News that Al and Tipper Gore were splitting up after 40 years of marriage blew up the Internet yesterday. In a carefully worded email sent to friends, and forwarded to the press, the couple announced that “after a great deal of thought we have decided to separate. This is very much a mutual and mutually supportive decision that we have made together, following a process of long and careful consideration.”
Mutual for whom? Al and Tipper didn’t consult us. We should have been consulted! And what is a “mutually supportive” break-up, anyway? She’ll kick in for his bachelor pad if he’ll keep her on his health insurance?
Do you feel the sadness, the confusion, the anger? Along with the rest of the Web, we’re in something of a Kubler-Ross freefall — somewhere between Stage 2 (Anger) and Stage 3 (Bargaining). How could they?
We expected Al and Tipper to stay together forever, making out like teenagers on the world’s stage and proving to the rest of us that when the kids are grown, and the soul-sucking jobs are in the past, romance can — and will — endure. Al and Tipper made it past the hard stuff. Why, then, why are they giving up now?
And, having never met the couple, why do we care so much?
Salon’s Rebecca Traister lists 6 reasons she’s taking the Gore’s break-up so hard, and it’s No. 2 that resonates with couples deep in the parenting trenches: Al and Tipper no more? What does that say about me?
Forty years.
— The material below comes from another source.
DFT results

At the PBE0-D3(BJ)//ωB97X-D3(BJ) level, gaseous AuF (name: gold monofluoride) (remark: not checked against measurements) shows a vertical electron affinity of 2.09 eV, an adiabatic electron affinity of 2.18 eV and an anion vertical detachment energy of 2.42 eV.

According to RPBE//rev-vdW-DF2, RhCl3* + AlCl2* → AlCl3* + RhCl2* on RhAl(110) (Al/Rh termination) (remark: the path may rise further; only an estimate, as no saddle converged) has an activation barrier from the separately adsorbed reactants of 0.39 eV.

At the harmonic transition-state theory on optB88-vdW//rev-vdW-DF2 level, AlH(CH3)(a) → Al(CH3)(a) + H(a) on IrAl(110)-Al/Ir (remark: the same calculation in rev-vdW-DF2 missed its lab check on barriers; a bond is so stretched that an adsorbate may be little more than its pieces) shows a log10 of the forward rate constant in s⁻¹ (200 °C) of 11.7, a log10 of the forward rate constant in s⁻¹ (300 °C) of 12.0 and a log10 of the forward rate constant in s⁻¹ (400 °C) of 12.2.

At the r²SCAN with HSE06 band edges + a hydrogenic model with r²SCAN's band mass level, Ge substituting for In in indium nitride (growth conditions Δμ_Ge = -0.1 eV and Δμ_In = 0 eV, measured from the elemental solids or gases) (remark: an unsure finite-size correction; not checked against measurements) shows a formation energy with Fermi level at valence band top (charge 0) of -1.03 eV.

You get through forty years — of ill-behaved children and ill-behaved bosses and stolen elections — and then you split? This is precisely the kind of mysterious and inexplicable narrative of marriage thing that scares the bejesus out of people who are newly or not yet married. Forty years?
But it’s not just the numbers. Plenty of couples have been married for decades and you wouldn’t mind at all if they went their separate ways ( The Clintons, anyone?) Why are we so invested in the Gores’ once endless, now ending, love?
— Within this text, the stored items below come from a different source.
crystal; symmetry; system; method; mean atomic volume [Å3/atom]; experiment
orthorhombic GeSi2O6; C222, no. 21; +2% uniaxial strain along [010]; PET-MAD-S 1.6+D3(BJ) (machine-learned potential); 14.5; -
monoclinic zinc metastannate; C2/m, no. 12; +3.6% uniaxial strain along [010]; PBEsol; 12.4; -
rhombohedral Al4HfZrC5; R3m, no. 160; -; PBEsol; 11.8; -
tetragonal Hg2SeTe; P-4m2, no. 115; -; LDA; 31.0; -
trigonal SiGe; P3m1, no. 156; -; PBEsol; 21.2; -
TiAl; P-6m2; at 12 GPa; MEAM (force field); 15.4; -
tetragonal KLiSnN2; P-4m2, no. 115; +1% biaxial strain in the (100) plane; r²SCAN; 17.4; -
rhombohedral CdHgSTe; R3m, no. 160; at 1.5 GPa; PBEsol; 28.7; -
Cu2GaAl2; P3m1; at 6 GPa; MACE-MPA-0 (machine-learned potential); 14.2; -
tetragonal CsAs4F13; I-4, no. 82; -; SevenNet-0 (machine-learned potential); 18.2; volume 17.10 Å³/atom (200 K, diffraction)
rhombohedral Cd2SnGeO6; R3, no. 146; +1.6% biaxial strain in the (0001) plane; PBE; 13.0; -
YLiS2O8; Amm2; at 10 GPa; LDA; 10.1; -
CaF2-type cobalt disilicide; -; -0.8% biaxial strain in the (001) plane; GFN1-xTB (tight binding); 13.6; unstrained CoSi2 (Fm-3m): volume 12.87 Å³/atom (diffraction)
NaGaSeTe; P63mc; -; r²SCAN+D3(BJ); 28.2; -
orthorhombic SnSiO4; Cmmm, no. 65; -1.5% biaxial strain in the (001) plane; PBE; 10.0; -
AlBAs2; R3m; -; PET-MAD-S 1.6 (machine-learned potential); 18.2; -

Probably because the Gores seemed to truly like each other. Even after four kids, they seemed to be the manifestation of every supportive, lasting couple we ever admired. It didn’t hurt that every member of the Gore clan was good-looking — not too good looking in a Brad and Angie way, but just, well, lovely.
They were polished, but flawed (Tipper’s depression, Albert Gore III’s drugs and drunk-driving). They were the cool couple down the street when you were growing up — they listened to the Grateful Dead. She played drums. They recycled!
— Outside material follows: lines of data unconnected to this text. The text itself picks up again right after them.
Al1 B1 N2 (P3m1, #156) / SCAN / theoretical smallest direct gap 3.237 eV
double perovskite K2AgSbCl6 / LDA / theoretical smallest direct gap 2.219 eV
Sc3Al2GaN6 (R3) / PBEsol / theoretical smallest direct gap 2.838 eV
Hf1 O8 Ti2 Zr1 (P422, #89), uniaxial strain ε = -3% along [110] / HSE06 / theoretical smallest direct gap 4.558 eV
ordered Ga0.25Al0.75N (Cm, #8), biaxially strained by -1.5% in the (001) plane / GLLB-SC / theoretical smallest direct gap 5.592 eV; vs lab value: Ga0.25Al0.75N (alloy, wurtzite, P63mc): band gap = 5.25 eV (film, 300 K, deep-UV photoluminescence)
ordered Ga0.5Al0.5N (P3m1, #156) / GW (G0W0 from PBE) / theoretical smallest direct gap 4.138 eV
calcio-olivine (Ca2SiO4) / HSE06@PBE / theoretical smallest direct gap 6.096 eV
Au1 H1 O1 (Aem2, #39) / PBE+D3(BJ) / theoretical smallest direct gap 0.424 eV
Mo4SSeTe6 (Pm) / HSE06@PBE / theoretical smallest direct gap 1.260 eV
In1 N6 Sc5 (C2/m, #12) / PBE / theoretical smallest direct gap 1.242 eV
Bi1 Li1 O6 Pb2 (P4/mmm, #123), lattice fixed to that of LiBiHf2O6 / HSE06 / theoretical smallest direct gap 2.348 eV
Li2 O5 Si2 (Ccc2, #37), biaxially strained by +2% in the (001) plane / HSE06@PBE / theoretical smallest direct gap 7.095 eV
Ga2 O6 Pb1 Sr1 (R-3, #148), under 3 GPa pressure / HSE06 / theoretical smallest direct gap 3.917 eV
Se2 Sn1, freestanding sheet, lattice fixed to that of SnS2 / GLLB-SC / theoretical smallest direct gap 1.696 eV
Mo1 Se1 Te1 (P-6m2, #187), biaxially strained by +1.2% in the (0001) plane / PW91 / theoretical smallest direct gap 0.467 eV
Cl6 K1 Rb1 Ti1 (F-43m, #216), uniaxial strain ε = +0.5% along [001] / r²SCAN / theoretical smallest direct gap 2.554 eV
HgCd7S6Te2 (P3m1) / HSE06 / theoretical smallest direct gap 0.403 eV
ordered In0.2Ga0.8N (R3m, #160), +1.5% [11-20]/[1-100] shear strain / PBE / theoretical smallest direct gap 0.478 eV; vs lab value: In0.2Ga0.8N (alloy, P63mc): band gap = 2.58 eV (film, 51 nm, band-edge photoluminescence peak)
ordered Hf0.5Zr0.5O2 (Pc, #7), uniaxial strain ε = +1.6% along [010] / GW (G0W0 from PBE) / theoretical smallest direct gap 5.830 eV
BiAsSb6Se12 (Pm), +1% biaxial strain in the (001) plane / HSE03 (remark: doubtful: the gap is so narrow that the bands may be crossed or inverted) / theoretical smallest direct gap 0.033 eV
zinc-blende CdS, under 4 GPa pressure / PBE0 / theoretical smallest direct gap 2.751 eV; vs lab value: CdS (sphalerite, F-43m) at ambient pressure: band gap = 2.42 eV (298 K)
Zn3SSe2 (P3m1), +1% uniaxial strain along [1-100] / PBEsol / theoretical smallest direct gap 1.283 eV
ZnTe (F-43m) / HSE06@PBE / theoretical smallest direct gap 1.900 eV; vs lab value: band gap = 2.25 eV (sphalerite, at Γ)
O4 Sn1 Te1 (Cmmm, #65) / PBE0@PBE / theoretical smallest direct gap 3.441 eV
Sb2 Sn1 Te4 (R-3m, #166) / HSEsol / theoretical smallest direct gap 0.249 eV
Cd3 Se2 Te1 (Cmc21, #36) / HSE06@PBE / theoretical smallest direct gap 1.029 eV
wurtzite CdTe (P63mc) / GW (G0W0 from PBE) / theoretical smallest direct gap 1.447 eV; vs lab value: CdTe (P63mc): band gap = 1.47 eV (film, UV-Vis absorption)
rock-salt RbI (Fm-3m) / B3LYP / theoretical smallest direct gap 5.269 eV; vs lab value: band gap = 6.0 eV (rocksalt, 80 K, direct, Γ15(3/2)-Γ1 interband threshold, optical absorption)
orthorhombic BaTiO3, biaxially strained by +3.6% in the (001) plane / HSEsol / theoretical smallest direct gap 3.734 eV; vs lab value: unstrained BaTiO3 (P4mm): smallest direct gap = 3.05 eV (298 K, optical absorption)
Al2 Ga1 In1 N4 (P-42m, #111), uniaxial strain ε = -1.6% along [001] / HSE06@PBE / theoretical smallest direct gap 3.169 eV
Al3 As2 In1 P2 (Pm, #6) / MS2 / theoretical smallest direct gap 1.414 eV
B1 In1 P2 (P-4m2, #115), biaxially strained by +1% in the (001) plane / LDA (remark: doubtful: the gap is so narrow that the bands may be crossed or inverted) / theoretical smallest direct gap 0.454 eV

They were the fun family in the neighborhood — the Mom and Dad that dressed up in themed costumes every Halloween and gave out full-sized candy bars.
We like those kinds of couples. We needed those kinds of couples. We thought we could be those couples.
But Tipper was apparently never really happy being the political spouse. And Al, in his current incarnation as media entrepreneur and global statesman, traveled all the time. Still, it’s not as if they had been obviously struggling. As we forwarded links and tweeted the headlines yesterday, the Gores’ real friends cried at the news.
The surprise announcement caught us off-guard not only because their marriage was a given, but also because we hadn’t thought much about them in awhile. Their wholesome, strong coupledom has been overshadowed the past few years by another swoon-worthy and handsome political family.
Now we have to ask ourselves: Will Michelle and Barack make it? The Obamas have got years to finish up in D.C., two girls to raise and a couple of more decades until they reach their 40th anniversary.
We still need to believe that they will.